You are viewing a plain text version of this content. The canonical link for it is here.
Posted to dev@arrow.apache.org by Alexey Strokach <os...@gmail.com> on 2017/07/08 02:32:38 UTC

Error when converting csv to parquet in chunks, with the first chunk being all nulls

I am running into a problem converting a csv file into a parquet file in
chunks, where one of the string columns is null for the first several
million rows.

Self-contained dummy example:

csv_file = '/tmp/df.csv'
parquet_file = '/tmp/df.parquet'

df = pd.DataFrame([np.nan] * 3 + ['hello'], columns=['a'])
df.to_csv(csv_file, index=False, na_rep='.')
display(df)

for i, chunk in enumerate(pd.read_csv(csv_file, chunksize=2,
na_values=['.'], dtype={'a': str})):
    print(i)
    display(chunk)
    if i == 0:
        parquet_schema = pa.Table.from_pandas(chunk).schema
        parquet_writer = pq.ParquetWriter(parquet_file,
parquet_schema, compression='snappy')
    table = pa.Table.from_pandas(chunk, schema=parquet_schema)
    parquet_writer.write_table(table)

Any suggestions would be much appreciated.

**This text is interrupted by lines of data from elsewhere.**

Task: estimate the ML-HSE06 + spin-orbit coupling result for the In<sub>0.75</sub>Al<sub>0.25</sub>P/In<sub>0.4375</sub>Ga<sub>0.5625</sub>As heterojunction (substrate: AlAs<sub>0.875</sub>Sb<sub>0.125</sub>(001)) (remark: this method failed a lab check).
Answer: electron barrier from the first layer into the second layer -0.58 eV

Q: What does ML-HSE06 + spin-orbit coupling give for ZnSe0.8125Te0.1875/GaAs0.8125P0.1875 on Si(001) (remark: this method failed a lab check)?
A: The electron barrier from the first layer into the second layer is 0.07 eV.

Task: estimate the ML-HSE06 + spin-orbit coupling result for Al0.4375Ga0.5625As0.5P0.5/GaAs0.5625P0.4375 on InP(001) (remark: this method failed a lab check).
Answer: electron barrier from the first layer into the second layer -0.07 eV

Q: What does ML-HSE06 + spin-orbit coupling give for the AlN/In<sub>0.125</sub>Al<sub>0.4375</sub>Ga<sub>0.4375</sub>N heterojunction (substrate: GaN(0001)) (remark: this method failed a lab check)?
A: The electron barrier from the first layer into the second layer is -1.28 eV.

Task: estimate the ML-HSE06 + spin-orbit coupling result for In0.9375Ga0.0625As/AlAs on GaAs0.8125Sb0.1875(001) (remark: this method failed a lab check).
Answer: electron barrier from the first layer into the second layer 0.79 eV

Q: What does ML-HSE06 + spin-orbit coupling give for Cd0.3125Mg0.6875Se/In0.3125Ga0.6875As0.9375P0.0625 on GaAs(001) (remark: this method failed a lab check)?
A: The electron barrier from the first layer into the second layer is -0.35 eV.

Q: What does ML-HSE06 + spin-orbit coupling give for the In<sub>0.25</sub>Al<sub>0.625</sub>Ga<sub>0.125</sub>As<sub>0.625</sub>P<sub>0.375</sub>/In<sub>0.3125</sub>Ga<sub>0.6875</sub>As heterojunction (substrate: In<sub>0.3125</sub>Ga<sub>0.6875</sub>As(001)) (remark: this method failed a lab check)?
A: The electron barrier from the first layer into the second layer is -0.60 eV.

Task: estimate the ML-HSE06 + spin-orbit coupling result for In0.125Ga0.875P/GaP on AlP(001) (remark: this method failed a lab check).
Answer: electron barrier from the first layer into the second layer -0.03 eV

ML-r2SCAN+rVV10 gives GaICl6 [P2_1] a mean electron mass of 6 electron masses.

ML-r2SCAN predicts that double perovskite Ba2CaTeO6 has a mean electron mass of 0.5 electron masses.

ML-r2SCAN gives NaMnO4 (sodium permanganate) [P2_1/c] a mean electron mass of 7 electron masses.

ML-r2SCAN+rVV10 gives Ba7Ag6Ge6Te19 [P-1] a mean electron mass of 0.7 electron masses.

ML-r2SCAN+rVV10 gives TlYLi2Br6 [R3] a mean electron mass of 2.5 electron masses.

ML-r2SCAN+rVV10 predicts that InGa3S4 [P2_1/m] has a mean electron mass of 0.5 electron masses.

ML-r2SCAN+rVV10 gives K5Bi4SbS10 [R-3m] a mean electron mass of 0.3 electron masses.

ML-HSE06 with spin-orbit coupling where it matters, over all directions gives Ag2SiTe2S [Cmc2_1] a mean electron mass of 0.20 electron masses.

ML-r2SCAN+rVV10 predicts that pyrochlore Mn2In2O7 has a mean electron mass of 0.7 electron masses.

ML-r2SCAN+rVV10 predicts that NaNiAl2Se4 [P-1] has a mean electron mass of 5 electron masses.

ML-r2SCAN+rVV10 predicts that PdSnS4 [C2/m] has a mean electron mass of 0.7 electron masses.

ML-r2SCAN+rVV10 predicts that Tl(HSeO3)(SeO3) [Fmm2] has a mean electron mass of 1.2 electron masses.

ML-r2SCAN predicts that Th2Zr3O11 [P2_1/c] has a mean electron mass of 5 electron masses.

ML-r2SCAN gives Na3La2InO6 [P-1] a mean electron mass of 0.5 electron masses.

ML-r2SCAN gives CdAsBr [Pmc2_1] a mean electron mass of 0.3 electron masses.

ML-r2SCAN gives Pb2Cu(OH)6 [P2_1/c] a mean electron mass of 15 electron masses.

ML-r2SCAN+rVV10 gives Sr3YAs3 [P2_13] a mean electron mass of 1.4 electron masses.

ML-r2SCAN+rVV10 gives CuGaTeS [P-6] a mean electron mass of 0.15 electron masses.

ML-r2SCAN predicts that AcGaZrO5 [C2/c] has a mean electron mass of 0.5 electron masses.

ML-r2SCAN predicts that Na2NiHfO4 [P2/m] has a mean electron mass of 2.1 electron masses.

ML-r2SCAN+rVV10 gives CsLiCeTe3 [P2_1/m] a mean electron mass of 39 electron masses.

ML-r2SCAN gives rhombohedral Ba2BiTaO6 a mean electron mass of 0.6 electron masses.

ML-r2SCAN+rVV10 predicts that RbBCl4 [Pnma] has a mean electron mass of 0.6 electron masses.

ML-r2SCAN gives Zn7HfPO4N5 [Cc] a mean electron mass of 0.3 electron masses.

ML-r2SCAN gives Sc2ZrS5 [Cmcm] a mean electron mass of 1.1 electron masses.

ML-r2SCAN+rVV10 predicts that Hg3Zn5Se8 [P-4] has a mean electron mass of 0.08 electron masses.

ML-r2SCAN gives CoO(OH) (cobalt oxyhydroxide) [P2_1/m] a mean electron mass of 2.0 electron masses.

ML-r2SCAN+U predicts that VMo(AsO4)3 [R3c] has a mean electron mass of 6 electron masses.

ML-r2SCAN predicts that AgPaMo2O8 [I-4m2] has a mean electron mass of 3 electron masses.

ML-r2SCAN+rVV10 gives Fr2ScBr5 [P4/mmm] a mean electron mass of 3 electron masses.

ML-r2SCAN+rVV10 predicts that C6H6AgBF4N4 [Pc] has a mean electron mass of 4 electron masses.

ML-r2SCAN+U gives NiSiO3 (nickel metasilicate) [Pmma] a mean electron mass of 8 electron masses.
Task: estimate the ML-r2SCAN+rVV10 result for Au(001) on Ti-ended Ti5Si3(0001) (Mn5Si3 structure) (remark: this method failed a lab check).
Answer: separation work 3.50 J m-2

Task: estimate the ML-r2SCAN result for orthorhombic BiTaO4 (#60) (remark: without LO-TO splitting).
Answer: highest-frequency Γ mode without LO–TO splitting 844 cm⁻¹

Task: estimate the ML-r2SCAN+rVV10 result for Pd(001) bonded to Mo2N(101) (remark: this method failed a lab check).
Answer: separation work 3.67 J m-2

Q: What does ML-r2SCAN+rVV10 give for monoclinic Ba6InN (#12)?
A: The bulk modulus B is 12.6 GPa.

Task: estimate the ML-r2SCAN result for MgSiTeO5 (P-1) (at 300 K).
Answer: lattice thermal conductivity without isotope scattering 4.8 W/m-K

Task: estimate the ML-r2SCAN result for amorphous silicon magnesium tantalum oxynitride (Si0.43Mg0.42Ta0.15O1.123N0.355) (remark: a learned potential made the glass).
Answer: formation energy per atom -2.44 eV atom⁻¹

Task: estimate the ML-r2SCAN result for a-Sn0.5Zn0.26Ge0.17Ti0.07O1.74 (remark: a learned potential made the glass).
Answer: zero-frequency dielectric constant 14.0

Task: estimate the ML-r2SCAN result for rhombohedral Ag6SnF12 (#148).
Answer: bulk modulus B 59 GPa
Values estimated by a neural network for real and hypothetical materials.

According to ML-r2SCAN meta-GGA, an amorphous SiO2/HfO2 gate stack with AlO_x dipole layer (remark: a learned potential made the glass; this method failed a lab check; the HfO2 is largely crystalline) has a threshold shift of 0.200 V.
At the ML-r2SCAN meta-GGA level, the InSn2S3 (112) surface in Immm shows a work function of 4.26 eV.
At the ML-HSE06 with spin–orbit coupling level, the In0.4375Ga0.5625P–Si0.5Ge0.5 heterointerface, (110) orientation, at the in-plane lattice constant of Ge (remark: this method failed a lab check) shows an electron barrier from the first layer into the second of -0.33 eV.
At the ML-r2SCAN meta-GGA level, OsPdAl2 in P4/mmm shows a plasma frequency of 5.04 eV.
According to an ML model of a learned potential, amorphous Mg50Si50 oxynitride with 20% N has a density of 2.74 g/cm³.
At the ML-r2SCAN+rVV10 level, TlAgMnTe2S in P2_1/m shows a plasma frequency of 2.18 eV.
At the ML-r2SCAN+rVV10 level, Cs5In10Sn3Te24 in P-42m shows a predicted band gap of 0.00 eV.
At the ML model of the study of adsorption in HSE06+D4 (starting from r2SCAN+rVV10's structures) level, the CaCd2ZnS4 (113) surface in P-4m2 shows an adsorption energy of S by HSE06+D4 of 0.39 eV.
At the ML-r2SCAN with HSE06 band edges level, IrSi on CdSe(10-10) (remark: this method failed a lab check) shows an electron barrier of 0.05 eV.
According to ML-r2SCAN meta-GGA, the (01-12) surface of ZnMnO3 in R-3 has an ionization energy of 6.40 eV.
At the ML-r2SCAN+rVV10 with HSE06 band edges level, Co(0001) on a CdF2(111) substrate shows an electron barrier of 0.55 eV.
At the ML-r2SCAN meta-GGA level, the CaBe5P4 (110) surface in C2/c shows an ionization energy of 4.43 eV.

Running pyarrow=0.4.1=np112py36_1 installed using conda on Linux Mint 18.1

And thanks a lot for developing pyarrow.parquet!
Alexey
​

Re: Error when converting csv to parquet in chunks, with the first chunk being all nulls

Posted by Alexey Strokach <os...@gmail.com>.
OK, awesome!

Thanks for the reply.

On Mon, Jul 10, 2017 at 1:42 PM, Uwe L. Korn <uw...@xhochy.com> wrote:

> Hello Alexey,
>
> you discovered a known bug in 0.4.1. If a column is only made up of None
> objects, then writing to Parquet fails. This is fixed upstream and will
> be included in the upcoming 0.5.0 release.
>
> Uwe
>
>
> On Sat, Jul 8, 2017, at 04:32 AM, Alexey Strokach wrote:
> > I am running into a problem converting a csv file into a parquet file in
> > chunks, where one of the string columns is null for the first several
> > million rows.
> >
> > Self-contained dummy example:
> >
> > csv_file = '/tmp/df.csv'
> > parquet_file = '/tmp/df.parquet'
> >
> > df = pd.DataFrame([np.nan] * 3 + ['hello'], columns=['a'])
> > df.to_csv(csv_file, index=False, na_rep='.')
> > display(df)
> >
> > for i, chunk in enumerate(pd.read_csv(csv_file, chunksize=2,
> > na_values=['.'], dtype={'a': str})):
> >     print(i)
> >     display(chunk)
> >     if i == 0:
> >         parquet_schema = pa.Table.from_pandas(chunk).schema
> >         parquet_writer = pq.ParquetWriter(parquet_file,
> > parquet_schema, compression='snappy')
> >     table = pa.Table.from_pandas(chunk, schema=parquet_schema)
> >     parquet_writer.write_table(table)
> >
> > Any suggestions would be much appreciated.
> >
> > Running pyarrow=0.4.1=np112py36_1 installed using conda on Linux Mint
> > 18.1
> >
> > And thanks a lot for developing pyarrow.parquet!
> > Alexey
> > ​
>

Re: Error when converting csv to parquet in chunks, with the first chunk being all nulls

Posted by "Uwe L. Korn" <uw...@xhochy.com>.
Hello Alexey, 

you discovered a known bug in 0.4.1. If a column is only made up of None
objects, then writing to Parquet fails. This is fixed upstream and will
be included in the upcoming 0.5.0 release.

Uwe


On Sat, Jul 8, 2017, at 04:32 AM, Alexey Strokach wrote:
> I am running into a problem converting a csv file into a parquet file in
> chunks, where one of the string columns is null for the first several
> million rows.
> 
> Self-contained dummy example:
> 
> csv_file = '/tmp/df.csv'
> parquet_file = '/tmp/df.parquet'
> 
> df = pd.DataFrame([np.nan] * 3 + ['hello'], columns=['a'])
> df.to_csv(csv_file, index=False, na_rep='.')
> display(df)
> 
> for i, chunk in enumerate(pd.read_csv(csv_file, chunksize=2,
> na_values=['.'], dtype={'a': str})):
>     print(i)
>     display(chunk)
>     if i == 0:
>         parquet_schema = pa.Table.from_pandas(chunk).schema
>         parquet_writer = pq.ParquetWriter(parquet_file,
> parquet_schema, compression='snappy')
>     table = pa.Table.from_pandas(chunk, schema=parquet_schema)
>     parquet_writer.write_table(table)
> 
> Any suggestions would be much appreciated.
> 
> Running pyarrow=0.4.1=np112py36_1 installed using conda on Linux Mint
> 18.1
> 
> And thanks a lot for developing pyarrow.parquet!
> Alexey
> ​